In other words, you know your lease will be renewed because you and all the other foreign lessees have the power to make that decision. Furthermore, if you ensure that your heirs take control of your offshore company shares, they can further ensure that any succession clause in the lease is enforced to their benefit.
However secured lease have been successfully challenged in court in Thailand, so you must ensure your foreign customer that the developer has structured everything properly. If structured correctly, your lease – and your investment – may be secured for the long-term.
Putting The Villa in the Name of Your Thai Wife
In Thailand, a foreign spouse is not allowed to co-own land. If a couple buys land in the name of the Thai spouse, they must make a joint declaration that her personal funds were used for the purchase. Note that she may decide to mortgage or sell the property without obtaining consent from her husband.
One way of solidifying a form of “joint-ownership” used to be for the Thai spouse (most often is the wife) to own the land, then lease it to her husband for 30 years. In that way, even should the wife decide to sell the land, her husband would have an unequivocal right to remain in the house, on the land until the expiration of the lease.
Note that either party may choose to void the agreement whenever they like (even up to 1 year after divorce).
Using a Thai Friend to Buy Your Villa
Foreigners with extremely trustworthy Thai friends have been known to transfer money to their friend, who then purchases a villa in their own name. The foreigner may have an agreement their Thai friend which states that they own a 49% interest in the villa, but the foreigner will not have their name on the title deed.
In this case, the friend has the right to sell, lease, or otherwise dispose of the property, without the foreigner’s consent.

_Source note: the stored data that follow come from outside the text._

Relaxed structures: amorphous Ta45Si40Y15 oxynitride with 40% N

A learned potential made each cell by melting and quenching, and set its density. DFT then relaxed only the atoms.

A cell of the glass (N21O31Si12Ta13Y4), relaxed in r2SCAN:
81
Lattice="10.3588 0 0 0 10.3588 0 0 0 10.3588" pbc="T T T"
N 4.065 8.098 0.034
Ta 3.269 2.216 0.345
O 9.287 2.95 0.534
O 7.81 0.788 0.759
O 2.222 6.527 0.788
O 6.466 7.325 0.9
N 9.905 5.38 0.987
O 7.317 4.495 1.526
Si 3.287 7.562 1.472
Si 8.87 4.18 1.587
Ta 6.117 1.066 1.683
N 4.753 2.623 1.773
Y 0.148 7.433 1.788
N 2.433 1.7 2.184
O 2.366 8.674 2.215
O 0.027 10.047 2.244
Si 6.774 8.069 2.313
N 6.209 9.666 2.346
O 8.42 8.04 2.439
O 4.05 6.833 2.691
Y 5.62 4.828 2.783
Ta 1.728 0.019 2.876
N 7.171 1.832 3.143
Si 3.671 2.495 3.135
O 9.371 3.64 3.06
Y 8.477 10.231 3.205
N 3.519 4.062 3.648
N 6.296 7.173 3.662
O 0.147 6.629 3.934
Si 4.706 7.317 4.228
Ta 8.155 2.95 4.344
N 4.313 1.493 4.369
O 7.148 4.57 4.371
N 1.583 0.02 4.715
Y 8.197 6.691 4.765
N 4.016 8.65 4.931
O 9.158 8.82 4.899
O 9.113 1.148 4.995
O 4.434 5.977 5.133
Si 3.363 4.714 5.16
Si 0.856 6.531 5.392
O 1.881 5.289 5.539
Ta 4.895 1.894 6.029
O 9.121 3.564 5.99
O 1.505 7.894 5.956
Ta 2.742 9.427 5.978
O 6.804 2.312 6.082
Ta 9.513 10.057 6.203
N 4.009 3.642 6.43
O 9.883 6.361 6.412
N 7.077 7.373 6.755
O 7.646 10.188 6.786
N 4.182 0.436 7.144
O 0.773 0.164 7.19
Ta 8.017 3.263 7.442
N 6.647 4.592 7.541
Si 7.444 8.805 7.648
Si 7.033 6.189 7.928
N 9.248 8.66 7.903
Si 9.7 6.996 7.965
Ta 4.629 4.565 8.082
N 2.671 8.869 8.143
N 3.382 5.931 8.215
O 9.561 3.836 8.505
O 8.447 6.253 8.732
O 7.796 1.924 8.806
N 0.667 6.292 8.805
N 6.129 8.975 8.85
Ta 4.243 10.005 8.882
O 5.82 6.301 9.071
Ta 1.035 10.046 9.066
Ta 2.407 7.191 9.166
O 4.352 3.366 9.433
O 10.02 0.82 9.679
N 2.56 0.643 9.759
Ta 0.337 4.602 9.79
Si 5.666 7.72 9.918
Si 8.717 1.639 10.106
O 1.84 3.502 10.24
O 0.866 8.576 10.201
O 4.95 0.87 10.294

A cell of the glass (N21O31Si12Ta13Y4), relaxed in r2SCAN:
81
Lattice="10.3588 0 0 0 10.3588 0 0 0 10.3588" pbc="T T T"
Ta 3.477 1.573 0.159
N 2.087 3.049 0.152
O 3.478 7.192 0.235
O 9.517 9.815 0.153
Ta 6.787 2.804 0.332
N 7.359 0.923 0.388
Si 0.804 9.554 0.437
Si 0.643 2.155 0.482
O 8.468 7.064 0.637
N 1.482 0.712 0.664
N 1.199 5.586 0.796
N 5.021 2.78 0.869
Y 7.63 8.947 1.466
Ta 2.301 6.85 1.605
Y 9.351 5.193 1.73
O 7.319 4.035 1.75
N 0.975 8.462 1.762
O 10.276 2.761 1.871
O 3.934 0.612 1.999
O 6.202 7.699 2.64
Y 5.411 4.448 2.679
O 3.391 5.543 2.663
O 8.943 9.522 3.237
O 9.423 6.795 3.363
O 8.399 1.774 3.511
Si 9.807 2.612 3.464
Ta 0.36 8.197 3.598
O 6.493 10.331 3.564
Ta 4.634 0.725 3.678
N 4.967 2.616 3.821
O 9.521 4.166 3.77
N 1.91 7.071 3.841
Si 8.058 0.291 4.038
O 0.441 1.805 4.435
Si 2.973 5.778 4.396
Ta 5.622 7.767 4.393
N 4.73 6.026 4.719
N 4.182 9.051 4.786
O 1.266 9.495 4.794
N 2.656 4.178 4.957
N 3.319 1.328 5.126
Si 3.865 2.959 5.114
O 6.889 4.773 5.171
Y 8.857 5.659 5.299
N 7.115 7.77 5.58
N 8.233 0.123 5.719
Ta 1.593 1.096 5.873
O 9.836 7.795 5.883
Ta 2.67 8.407 5.879
Si 5.537 5.078 5.991
O 2.467 6.388 6.065
N 4.756 3.587 6.493
O 0.033 4.644 6.538
Ta 8.385 8.661 6.617
Ta 1.899 4.439 6.909
Si 7.814 1.192 6.966
N 1.724 2.569 7.046
O 8.641 2.574 6.974
O 6.206 1.386 7.059
N 2.014 9.928 7.092
O 5.424 5.982 7.324
O 8.252 5.38 7.658
Si 5.354 2.604 7.794
N 3.559 8.101 7.792
O 8.365 0.255 8.218
Ta 9.303 3.868 8.248
O 8.008 7.99 8.356
Si 2.678 9.346 8.572
N 2.987 5.112 8.688
O 4.158 2.135 8.752
O 6.521 3.246 8.785
O 0.628 4.522 8.826
Ta 4.299 6.559 8.792
Ta 7.687 6.386 9.376
O 1.389 8.825 9.463
N 9.733 2.157 9.622
O 3.592 10.215 9.602
Si 8.749 0.759 9.777
Si 1.876 4.616 9.906
O 8.534 4.594 9.946
N 5.932 6.435 9.896

A cell of the glass (N20O32Si11Ta13Y5), relaxed in r2SCAN:
81
Lattice="10.3676 0 0 0 10.3676 0 0 0 10.3676" pbc="T T T"
Ta 1.607 1.3 0.048
O 7.606 1.347 0.076
O 10.025 1.589 0.067
Si 0.294 5.602 0.077
O 5.418 2.63 0.317
N 3.431 7.823 0.254
O 3.507 0.42 0.448
Ta 5.523 4.517 0.35
O 9.066 9.475 0.447
Y 8.535 3.512 0.658
N 1.334 9.737 0.715
N 5.731 6.661 0.838
Si 0.032 8.644 0.892
Si 2.957 9.299 0.958
O 1.692 2.507 1.499
N 3.773 4.757 1.542
Y 5.846 0.771 1.643
N 10.334 4.979 1.595
O 6.95 4.574 1.763
Ta 3.737 6.66 1.933
N 10.153 8.073 2.437
Ta 6.799 6.629 2.516
O 7.1 8.434 2.519
O 3.515 8.976 2.523
O 4.272 2.24 2.655
Ta 2.938 3.371 2.684
O 2.043 6.57 2.682
Ta 0.027 6.283 3.022
O 7.261 0.845 3.391
O 8.458 6.194 3.364
O 10.106 0.746 3.537
N 5.135 6.52 3.571
Y 8.753 9.452 3.699
O 4.956 0.17 3.891
O 2.371 0.43 3.905
Si 3.554 9.701 4.065
O 1.37 2.834 4.227
Si 1.003 1.194 4.358
O 5.865 3.906 4.406
N 3.227 4.588 4.381
Si 4.826 5.158 4.563
Si 6.354 0.468 4.697
N 0.23 5.814 5.008
O 6.911 9.452 5.326
N 3.685 8.721 5.401
Ta 1.718 4.496 5.558
N 9.731 8.587 5.714
O 6.329 1.619 5.847
N 0.852 0.789 6.041
Si 9.546 6.884 5.957
O 5.205 5.469 6.133
O 7.939 6.604 6.153
Y 5.867 7.659 6.209
Ta 6.124 3.487 6.306
N 2.046 3.126 6.957
N 7.742 4.081 7.037
N 2.421 5.683 7.013
Si 3.278 9.221 6.964
Ta 0.056 9.718 7.067
Si 2.028 1.438 7.178
N 3.459 0.526 7.282
N 9.951 6.498 7.607
N 1.685 8.689 7.573
O 4.854 3.157 7.674
O 4.415 8.346 7.851
Ta 8.05 5.597 8.114
Ta 1.365 6.794 8.164
Ta 2.993 4.239 8.442
O 6.707 7.017 8.401
O 9.066 10.344 8.386
O 1.19 0.959 8.532
Y 4.834 1.224 8.939
O 4.468 5.196 9.216
O 2.901 2.572 9.48
O 7.063 4.541 9.548
N 1.674 5.265 9.509
O 9.375 5.014 9.591
Ta 5.279 7.929 9.667
Si 8.873 0.472 9.939
N 5.738 9.628 10.103
O 0.293 7.299 10.231

A cell of the glass (N21O31Si12Ta13Y4), relaxed in r2SCAN:
81
Lattice="10.3588 0 0 0 10.3588 0 0 0 10.3588" pbc="T T T"
O 1.113 0.815 0.02
O 7.187 6.114 0.16
O 3.662 3.033 0.336
O 6.095 3.549 0.34
O 9.88 8.099 0.311
Si 10.029 4.582 0.522
Si 2.568 4.199 0.576
O 7.114 8.705 0.552
N 1.008 3.489 0.896
Si 7.043 4.687 0.987
Si 0.814 7.359 0.954
O 7.38 0.937 1.329
Si 1.107 1.815 1.287
O 0.299 5.878 1.329
N 8.578 3.979 1.356
O 3.195 5.327 1.595
Y 9.002 9.635 1.713
Ta 6.622 7.28 1.847
Y 4.9 1.896 1.852
O 10.047 1.352 2.07
N 6.165 5.373 2.285
O 2.343 1.706 2.396
O 1.141 8.14 2.377
Ta 8.544 2.477 2.687
N 4.984 7.644 2.799
O 8.087 7.665 2.895
O 5.068 0.072 3.214
O 4.125 3.566 3.18
Ta 4.323 5.525 3.169
O 6.708 2.202 3.39
Si 4.604 8.952 3.798
Si 1.835 7.926 3.887
N 8.224 10.146 4.004
O 3.02 9.059 4.057
Ta 2.616 2.604 4.226
N 9.252 3.209 4.182
N 2.686 6.453 4.155
Ta 6.65 0.555 4.445
O 1.62 4.053 4.622
O 5.289 5.381 4.981
O 8.13 5.506 5.097
Y 8.473 7.842 5.142
N 0.588 7.994 5.087
O 5.716 8.983 5.109
N 2.088 1.122 5.268
Si 9.115 4.22 5.498
O 4.007 2.936 5.568
Ta 1.678 5.78 5.805
O 6.694 1.447 6.1
Ta 6.533 5.203 6.348
N 0.004 4.879 6.465
Si 0.608 8.497 6.779
N 8.234 3.626 6.925
N 6.774 6.971 6.932
Ta 2.666 0.773 6.988
Si 3.957 3.732 6.968
N 3.003 5.131 6.99
N 4.044 9.864 6.973
Si 7.752 1.964 7.239
O 9.399 8.219 7.2
O 8.92 0.864 7.259
Ta 5.396 8.556 7.257
N 1.553 7.204 7.356
N 1.129 9.997 7.522
N 5.466 4.077 7.682
O 3.51 2.415 7.971
Si 9.831 4.1 7.955
N 0.231 2.622 8.336
O 4.424 7.415 8.438
O 6.633 9.313 8.39
Ta 10.306 0.819 8.669
N 6.938 1.852 8.726
Ta 2.745 6.562 8.65
Y 8.443 7.373 9.083
Ta 5.184 2.629 9.227
N 9.592 5.119 9.292
O 2.42 4.908 9.498
O 8.904 0.052 9.791
Ta 6.851 0.276 9.947
N 5.041 0.898 10.157
O 2.034 7.426 10.233

A cell of the glass (N21O31Si12Ta13Y4), relaxed in r2SCAN:
81
Lattice="10.3588 0 0 0 10.3588 0 0 0 10.3588" pbc="T T T"
O 2.253 8.138 0.018
O 10.142 7.38 0.135
N 5.25 4.197 0.191
Ta 8.683 1.412 0.486
Ta 8.086 7.84 0.477
Ta 3.404 0.892 0.561
Y 0.388 5.074 0.639
Si 4.029 5.438 0.584
O 6.896 2.081 0.669
N 10.022 2.811 0.861
N 8.733 9.836 0.872
N 8.2 5.872 1.246
Si 5.743 3.006 1.306
N 4.142 9.408 1.328
O 1.786 0.757 1.36
O 4.457 2.024 1.646
N 6.834 8.393 1.839
N 3.865 5.71 2.373
Si 5.413 9.074 2.401
O 1.614 3.691 2.549
N 8.704 1.405 2.739
O 6.315 3.659 2.714
O 0.929 6.11 2.682
Ta 10.217 2.591 2.776
Ta 7.679 5.15 2.838
Ta 8.156 9.916 2.775
Y 1.619 9.822 3.113
O 6.033 0.036 3.172
N 9.81 9.103 3.449
N 9.382 4.233 3.458
O 6.358 6.261 3.564
Ta 2.504 4.863 3.719
Si 4.784 6.496 3.661
O 4.702 8.159 3.65
Si 10.275 5.638 3.883
O 0.996 1.467 4.025
O 8.94 6.594 4.08
O 3.205 0.07 4.406
O 3.189 3.199 4.527
Si 9.029 8.185 4.627
O 7.565 8.863 4.711
N 4.063 5.744 5.027
Y 5.439 3.169 5.094
N 1.063 5.459 5.111
Y 5.538 9.981 5.289
O 6.823 1.534 5.51
Ta 2.386 1.592 5.493
O 6.786 4.655 5.738
O 9.977 8.029 5.932
N 4.204 1.379 6.324
O 1.494 0.027 6.436
O 8.986 0.095 6.785
Si 4.094 5.753 6.761
O 1.847 2.73 6.932
O 9 5.701 6.895
Si 7.716 4.724 7.053
Ta 0.527 5.959 7.051
O 8.326 3.204 7.193
Ta 0.142 9.46 7.232
Ta 7.632 1.434 7.313
O 2.529 5.698 7.272
O 5.053 6.959 7.365
O 6.189 10.286 7.493
N 4.348 4.295 7.731
N 0.827 7.62 7.989
Ta 4.68 1.038 8.1
N 6.075 2.348 8.39
Ta 2.531 3.865 8.516
O 0.619 4.673 8.476
N 6.772 5.176 8.456
Si 5.98 6.746 8.781
Si 5.655 3.944 8.85
O 8.586 1.272 9.01
O 0.427 9.734 9.14
N 7.183 7.813 9.237
N 3.3 2.022 9.3
O 3.984 9.786 9.274
Si 0.842 8.194 9.577
N 4.657 6.884 10.052
N 2.579 4.844 10.228
Si 3.869 8.425 10.284

A cell of the glass (N20O30Si10Ta13Y5), relaxed in r2SCAN:
78
Lattice="10.2372 0 0 0 10.2372 0 0 0 10.2372" pbc="T T T"
Ta 5.404 0.442 0.044
N 3.387 6.346 0.099
Ta 0.549 8.652 0.397
O 0.408 2.012 0.463
N 2.018 4.262 0.546
O 4.876 4.216 0.903
O 5.772 7.245 0.936
N 7.088 9.567 0.986
Si 3.45 5.002 1.178
Si 0.938 3.252 1.351
Ta 9.762 6.036 1.524
N 9.109 7.891 1.682
Y 6.981 3.685 1.825
O 9.722 3.983 1.767
O 5.579 1.15 1.943
O 7.805 5.711 1.859
O 1.596 9.242 1.934
Ta 7.216 7.703 2.188
Si 7.026 0.379 2.422
O 8.008 1.67 2.704
O 1.524 2.642 2.759
O 0.841 6.235 2.793
N 3.261 5.126 2.876
Y 3.82 2.845 3.492
N 7.06 9.344 3.528
Si 1.781 9.52 3.555
N 5.826 4.157 3.849
O 3.179 0.141 3.937
Y 9.964 2.039 3.981
N 6.727 6.862 4.108
O 0.567 0.11 4.184
Ta 2.316 6.105 4.156
O 1.923 8.059 4.338
Si 5.629 5.662 4.72
N 5.573 1.616 4.929
N 4.098 6.426 5.191
N 8.517 3.564 5.35
O 0.861 5.432 5.294
Ta 7.164 8.387 5.324
O 3.075 3.445 5.391
Ta 4.366 0.288 5.52
Ta 6.597 3.215 5.474
O 8.922 8.774 5.936
O 0.674 2.81 5.958
N 5.387 8.995 6.086
O 5.892 4.876 6.229
Ta 9.939 4.451 6.389
O 7.024 7.092 6.791
Y 0.649 8.207 6.829
O 2.899 9.117 6.785
Ta 4.039 7.464 6.864
N 3.604 1.303 6.999
Ta 2.401 2.866 7.073
O 9.401 6.245 7.304
O 6.583 2.768 7.477
N 2.342 6.719 7.573
O 0.832 4.224 8.01
Si 7.942 6.677 8.043
O 3.351 4.098 8.18
N 1.36 1.341 8.299
Ta 2.87 0.122 8.529
O 8.986 2.156 8.54
O 5.024 6.908 8.461
Si 7.373 2.003 8.682
Y 5.512 4.418 8.788
N 6.891 0.386 8.881
O 7.419 5.427 8.882
O 8.071 8.029 8.998
Ta 1.863 5.624 9.12
N 1.588 8.977 9.103
Si 10.214 1.341 9.297
O 3.927 1.427 9.684
Si 7.94 9.508 9.7
N 4.375 9.143 9.783
N 9.547 10.063 9.836
O 6.748 2.761 9.99
Si 4.636 7.466 10.014
N 0.416 6.64 10.093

This is a “cheap and easy” way to “own” a villa, but again, you don’t actually own it. Still, it is possible for the foreigner to lease the building from his friend to legally secure use of the property for at least 30 years.
It is also worth mentioning that, in the unlikely event the authorities were to discover that your friend has purchased the property for you, your friend may be deemed an illegal nominee acting on your behalf.
The exceptions to the rule
We mentioned above that there were “very, very few exceptions” to the laws against foreign ownership of landed property in Thailand. Let’s have a look on the exceptions.
For foreigners who have the resources, Thailand’s Land Code Act offers another avenue to foreign freehold land ownership.
The investment must be in bonds of either a State Enterprise, the Bank of Thailand, the Thai Government, or any bonds for which the capital or interest are secured by the Ministry of Finance.
Given that foreigners already buy (or even lease) Phuket villas for up to THB 400 million (US$12.51 million or €11.21 million), there is a case to be made for making a Prescribed Investment of 1/10th that amount, then using the balance to buy a villa.
The Board of Investment (BOI)
Any foreigner wishing to promote a business or invest in Thailand may be granted specific privileges, like the permission to own land.
The Investment Promotion Act grant sincentives to the business, not the individual, but under the BOI scheme a foreigner may control their Thai business, something which can not be done with a conventional Thai Company Ltd. And if they control the company, it means they also have control over any land owned by the company.
Any foreigner who is in a position to utilise the BOI scheme is also afforded legal control of a Thai property.